All of lore.kernel.org
 help / color / mirror / Atom feed
From: "Aneesh Kumar K.V" <aneesh.kumar@linux.ibm.com>
To: Dan Williams <dan.j.williams@intel.com>
Cc: linuxppc-dev <linuxppc-dev@lists.ozlabs.org>,
	Michael Ellerman <mpe@ellerman.id.au>,
	linux-nvdimm <linux-nvdimm@lists.01.org>,
	alistair@popple.id.au
Subject: Re: [PATCH v2 3/5] libnvdimm/nvdimm/flush: Allow architecture to override the flush barrier
Date: Thu, 21 May 2020 00:13:42 +0530	[thread overview]
Message-ID: <87v9kqqwf5.fsf@linux.ibm.com> (raw)
In-Reply-To: <CAPcyv4jZhYXEmYGzqGPjPtq9ZWJNtQyszN0V0Xcv0qtByK_KCw@mail.gmail.com>

Dan Williams <dan.j.williams@intel.com> writes:

> On Tue, May 19, 2020 at 6:53 AM Aneesh Kumar K.V
> <aneesh.kumar@linux.ibm.com> wrote:
>>
>> Dan Williams <dan.j.williams@intel.com> writes:
>>
>> > On Mon, May 18, 2020 at 10:30 PM Aneesh Kumar K.V
>> > <aneesh.kumar@linux.ibm.com> wrote:
>>
>> ...
>>
>> >> Applications using new instructions will behave as expected when running
>> >> on P8 and P9. Only future hardware will differentiate between 'dcbf' and
>> >> 'dcbfps'
>> >
>> > Right, this is the problem. Applications using new instructions behave
>> > as expected, the kernel has been shipping of_pmem and papr_scm for
>> > several cycles now, you're saying that the DAX applications written
>> > against those platforms are going to be broken on P8 and P9?
>>
>> The expecation is that both kernel and userspace would get upgraded to
>> use the new instruction before actual persistent memory devices are
>> made available.
>>
>> >
>> >> > I'm thinking the kernel
>> >> > should go as far as to disable DAX operation by default on new
>> >> > hardware until userspace asserts that it is prepared to switch to the
>> >> > new implementation. Is there any other way to ensure the forward
>> >> > compatibility of deployed ppc64 DAX applications?
>> >>
>> >> AFAIU there is no released persistent memory hardware on ppc64 platform
>> >> and we need to make sure before applications get enabled to use these
>> >> persistent memory devices, they should switch to use the new
>> >> instruction?
>> >
>> > Right, I want the kernel to offer some level of safety here because
>> > everything you are describing sounds like a flag day conversion.

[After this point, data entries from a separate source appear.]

{"compound": "P3PbSbSn2Zn", "space_group": "P1", "method": "r²SCAN", "D_calc [g/cc]": 5.480, "⟨d_NN⟩ [Å]": 2.537, "lattice parameter a [Å]": 6.008, "lattice parameter b [Å]": 6.191, "lattice parameter c [Å]": 6.886, "⟨d_NN⟩ (Pb site, 4-fold coordination) [Å]": 2.882}
{"compound": "AuCuMgZn", "space_group": "F-43m", "system": "on the lattice of AuAgCuZn", "method": "r²SCAN", "⟨d_NN⟩ [Å]": 2.686, "⟨d_NN⟩ (Mg site, 8-fold coordination) [Å]": 2.686}
{"compound": "B2Ba2CaO2Se4", "space_group": "P-1", "method": "SevenNet-0+D3(BJ) (machine-learned potential)", "modulus of rigidity (Hill average) [GPa]": 16.09, "Young's modulus E in the Hill approximation [GPa]": 41.51, "Poisson's ratio (Hill)": 0.289, "aggregate compressional wave velocity V_P [km/s]": 3.453, "S-wave velocity of the polycrystalline material [km/s]": 1.879, "Debye temperature Θ_D from the average sound velocity [K]": 220.5}
{"compound": "CaMgSe2", "space_group": "Cmcm", "method": "GGA-PBEsol", "static dielectric constant": 23.6}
First-principles data

At the GW (G₀W₀@PBE) level, cubic TiCaO3 (No. 221) shows a calculated lowest direct band-gap energy E_dir of 3.849 eV. In the lab, TiCaO3 (orthorhombic perovskite, Pnma) shows a smallest direct gap of 3.5 eV (Gamma-Gamma, approximate).
According to PET-MAD-S 1.6 (machine-learned potential), zirconium titanium nitride (ZrTiN2) (No. 187) (+0.75% biaxial strain in the (0001) plane) has a strain energy of 2.231 meV atom⁻¹ and a direction-averaged in-plane stress σip (positive for tension) of 4.268 GPa.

{"formula": "bismuth gallium selenide BiGaSe3", "sg": "Ama2", "xc": "r²SCAN+rVV10", "cell volume per atom [Å³/atom]": 29.0}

Computed values

Y2Rh2Zn (010) (Immm, no. 71), t_film = 5.8 Å; HSE06; theoretical energy gap 0.00 eV
La7Bi3N2 (Cmmm), (010) surface, 12.7 Å film; r2SCAN; theoretical energy gap 0.00 eV
K2LiGaAs2 (110) (Cmce, no. 64), t_film = 4.8 Å; r2SCAN+rVV10+SOC; theoretical energy gap 1.24 eV
RhCuSe4 (P2/m), (100) surface, 14.4 Å film; r2SCAN+SOC; theoretical energy gap 0.00 eV
La3ZnIn2 (110) (P4/mmm, no. 123), t_film = 8.0 Å; r2SCAN; theoretical energy gap 0.00 eV
Fe5CoNi4, (110) surface slab, approximately 8 Å in thickness, {310}-oriented in the parent tetragonal frame, manganese in place of the outermost iron; PBEsol+DMFT; theoretical energy gap 0.00 eV
Hg2Zn2S3Se (Cm); TPSSh; theoretical energy gap 1.15 eV
V (Pm-3n), (001) surface, 4.1 Å film; HSE06; theoretical energy gap 0.00 eV [measured: bulk V (phase not stated): band gap 0 eV (metallic, no gap)]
Simulation summary

Within Boltzmann equation in the hybrid HSE06, AlVO3 (aluminum vanadium oxide) (#148) (temperature: 300) (remark: without scattering by spins) is found to have a mean phonon thermal conductivity at room temperature from Boltzmann transport with the HSE06 hybrid functional of 21.60 W m⁻¹ K⁻¹, a phonon thermal conductivity κph in the direction where it is lowest, from the Boltzmann equation with HSE06 at room temperature of 20.70 W m⁻¹ K⁻¹ and an anisotropy factor κ_lat(max)/κ_lat(min) at room temperature from the BTE with the HSE06 hybrid functional of 1.11.
Within Boltzmann equation in the hybrid HSE06, BaGa4O7 (barium gallium oxide) (#15) (temperature: 300) is found to have a mean phonon thermal conductivity at room temperature from Boltzmann transport with the HSE06 hybrid functional of 5.10 W m⁻¹ K⁻¹, a phonon thermal conductivity κph in the direction where it is lowest, from the Boltzmann equation with HSE06 at room temperature of 4.22 W m⁻¹ K⁻¹, an anisotropy factor κ_lat(max)/κ_lat(min) at room temperature from the BTE with the HSE06 hybrid functional of 1.59, an average phonon linewidth-to-frequency ratio at room temperature from the Boltzmann transport equation with HSE06 of 1.70 % and an off-diagonal fraction κOD/κL at room temperature from phonon Boltzmann transport at the HSE06 level of 7.51 %.
Pb2PtO4 (lead platinum oxide) (#135) (temperature: 300) was studied in Boltzmann equation in the hybrid HSE06, where its mean phonon thermal conductivity at room temperature from Boltzmann transport with the HSE06 hybrid functional equals 3.59 W m⁻¹ K⁻¹, its phonon thermal conductivity κph in the direction where it is lowest, from the Boltzmann equation with HSE06 at room temperature equals 2.28 W m⁻¹ K⁻¹, its anisotropy factor κ_lat(max)/κ_lat(min) at room temperature from the BTE with the HSE06 hybrid functional equals 2.71, its average phonon linewidth-to-frequency ratio at room temperature from the Boltzmann transport equation with HSE06 equals 2.17 % and its off-diagonal fraction κOD/κL at room temperature from phonon Boltzmann transport at the HSE06 level equals 5.80 %.
LaTiSbO6 (P312) (temperature: 300) was studied in Boltzmann equation in the hybrid HSE06, where its mean phonon thermal conductivity at room temperature from Boltzmann transport with the HSE06 hybrid functional equals 5.30 W m⁻¹ K⁻¹, its phonon thermal conductivity κph in the direction where it is lowest, from the Boltzmann equation with HSE06 at room temperature equals 4.41 W m⁻¹ K⁻¹, its anisotropy factor κ_lat(max)/κ_lat(min) at room temperature from the BTE with the HSE06 hybrid functional equals 1.30, its average phonon linewidth-to-frequency ratio at room temperature from the Boltzmann transport equation with HSE06 equals 1.87 % and its off-diagonal fraction κOD/κL at room temperature from phonon Boltzmann transport at the HSE06 level equals 4.30 %.
Within Boltzmann equation in the hybrid HSE06, Cs2NaGaF6 (R-3m) (temperature: 300) is found to have a mean phonon thermal conductivity at room temperature from Boltzmann transport with the HSE06 hybrid functional of 0.89 W m⁻¹ K⁻¹, a phonon thermal conductivity κph in the direction where it is lowest, from the Boltzmann equation with HSE06 at room temperature of 0.81 W m⁻¹ K⁻¹, an anisotropy factor κ_lat(max)/κ_lat(min) at room temperature from the BTE with the HSE06 hybrid functional of 1.14, an average phonon linewidth-to-frequency ratio at room temperature from the Boltzmann transport equation with HSE06 of 6.10 % and an off-diagonal fraction κOD/κL at room temperature from phonon Boltzmann transport at the HSE06 level of 25.00 %.
ScInS3 (R3c) (temperature: 300) was studied in Boltzmann equation in the hybrid HSE06, where its mean phonon thermal conductivity at room temperature from Boltzmann transport with the HSE06 hybrid functional equals 2.95 W m⁻¹ K⁻¹, its smallest eigenvalue of the HSE06 κl tensor at room temperature equals 2.69 W m⁻¹ K⁻¹, its anisotropy factor κ_lat(max)/κ_lat(min) at room temperature from the BTE with the HSE06 hybrid functional equals 1.29, its average phonon linewidth-to-frequency ratio at room temperature from the Boltzmann transport equation with HSE06 equals 3.19 % and its off-diagonal fraction κOD/κL at room temperature from phonon Boltzmann transport at the HSE06 level equals 12.10 %.
Within Boltzmann equation in the hybrid HSE06, hexagonal YGaO3 (P63cm) (temperature: 300) is found to have a mean phonon thermal conductivity at room temperature from Boltzmann transport with the HSE06 hybrid functional of 10.32 W m⁻¹ K⁻¹, a phonon thermal conductivity κph in the direction where it is lowest, from the Boltzmann equation with HSE06 at room temperature of 8.75 W m⁻¹ K⁻¹, an anisotropy factor κ_lat(max)/κ_lat(min) at room temperature from the BTE with the HSE06 hybrid functional of 1.54, an average phonon linewidth-to-frequency ratio at room temperature from the Boltzmann transport equation with HSE06 of 2.99 % and an off-diagonal fraction κOD/κL at room temperature from phonon Boltzmann transport at the HSE06 level of 7.87 %.
Within Boltzmann equation in the hybrid HSE06, Mg6SeS5 (C2/m) (temperature: 300) is found to have a mean phonon thermal conductivity at room temperature from Boltzmann transport with the HSE06 hybrid functional of 5.82 W m⁻¹ K⁻¹, a phonon thermal conductivity κph in the direction where it is lowest, from the Boltzmann equation with HSE06 at room temperature of 5.46 W m⁻¹ K⁻¹, an anisotropy factor κ_lat(max)/κ_lat(min) at room temperature from the BTE with the HSE06 hybrid functional of 1.16 and an average phonon linewidth-to-frequency ratio at room temperature from the Boltzmann transport equation with HSE06 of 1.97 %.
ordered Hg0.5Zn0.5SnAs2 (#82) (temperature: 300) was studied in Boltzmann equation in the hybrid HSE06+D3 (remark: k-mesh untested), where its mean phonon thermal conductivity at room temperature from Boltzmann transport with the HSE06 hybrid functional equals 4.60 W m⁻¹ K⁻¹, its phonon thermal conductivity κph in the direction where it is lowest, from the Boltzmann equation with HSE06 at room temperature equals 4.12 W m⁻¹ K⁻¹ and its anisotropy factor κ_lat(max)/κ_lat(min) at room temperature from the BTE with the HSE06 hybrid functional equals 1.17.
LuWO4 (lutetium tungsten oxide) (#13) (temperature: 300) was studied in Boltzmann equation in the hybrid HSE06 (remark: without scattering by spins, k-mesh untested), where its mean phonon thermal conductivity at room temperature from Boltzmann transport with the HSE06 hybrid functional equals 5.71 W m⁻¹ K⁻¹, its phonon thermal conductivity κph in the direction where it is lowest, from the Boltzmann equation with HSE06 at room temperature equals 3.69 W m⁻¹ K⁻¹ and its anisotropy factor κ_lat(max)/κ_lat(min) at room temperature from the BTE with the HSE06 hybrid functional equals 1.89.
Within Boltzmann equation in the hybrid HSE06, ordered HgSn0.5Si0.5As2 (#82) (temperature: 300) (remark: without scattering by electrons, k-mesh untested) is found to have a mean phonon thermal conductivity at room temperature from Boltzmann transport with the HSE06 hybrid functional of 1.35 W m⁻¹ K⁻¹, a phonon thermal conductivity κph in the direction where it is lowest, from the Boltzmann equation with HSE06 at room temperature of 1.25 W m⁻¹ K⁻¹ and an anisotropy factor κ_lat(max)/κ_lat(min) at room temperature from the BTE with the HSE06 hybrid functional of 1.13.
First-principles data

With r2SCAN+D3(BJ), we obtain for W2Re3S6Se4 [Cm, no. 8] (at 4 GPa) a distance from Se to its farthest first-shell neighbor of 2.579 Å and a dilatation ΔV/V of -6.464 %.

Calculations on ordered Pt3In0.5Al0.25Ga0.25 [I4/mmm, no. 139] with DFT-r2SCAN yield a calculated bandgap of 0.0 eV.

Calculations on ordered Sr0.5Ca0.5Si0.75Ge0.25N [Pm, no. 6] with HISS yield a density of states within about 0.4 eV of the Fermi energy of 0.150 states/eV per atom.

With PET-OMat-S (machine-learned potential), we obtain for U2Rh2Sn [P4/mbm, no. 127] (+3% (001) biaxial strain) a strain energy per atom of 13.76 meV per atom and a direction-averaged in-plane stress σ_ip (positive for tension) of 3.732 GPa.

Am I
>> > misreading? Is there some other gate that prevents existing users of
>> > of_pmem and papr_scm from having their expectations violated when
>> > running on P8 / P9 hardware? Maybe there's tighter ecosystem control
>> > that I'm just not familiar with, I'm only going off the fact that the
>> > kernel has shipped a non-zero number of NVDIMM drivers that build with
>> > ARCH=ppc64 for several cycles.
>>
>> If we are looking at adding changes to kernel that will prevent a kernel
>> from running on newer hardware in a specific case, we could as well take
>> the changes to get the kernel use the newer instructions right?
>
> Oh, no, I'm not talking about stopping the kernel from running. I'm
> simply recommending that support for MAP_SYNC mappings (userspace
> managed flushing) be disabled by default on PPC with either a
> compile-time or run-time default to assert that userspace has been
> audited for legacy applications or that the platform owner is
> otherwise willing to take the risk.
>
>> But I agree with your concern that if we have older kernel/applications
>> that continue to use `dcbf` on future hardware we will end up
>> having issues w.r.t powerfail consistency. The plan is what you outlined
>> above as tighter ecosystem control. Considering we don't have a pmem
>> device generally available, we get both kernel and userspace upgraded
>> to use these new instructions before such a device is made available.
>
> Ok, I think a compile time kernel option with a runtime override
> satisfies my concern. Does that work for you?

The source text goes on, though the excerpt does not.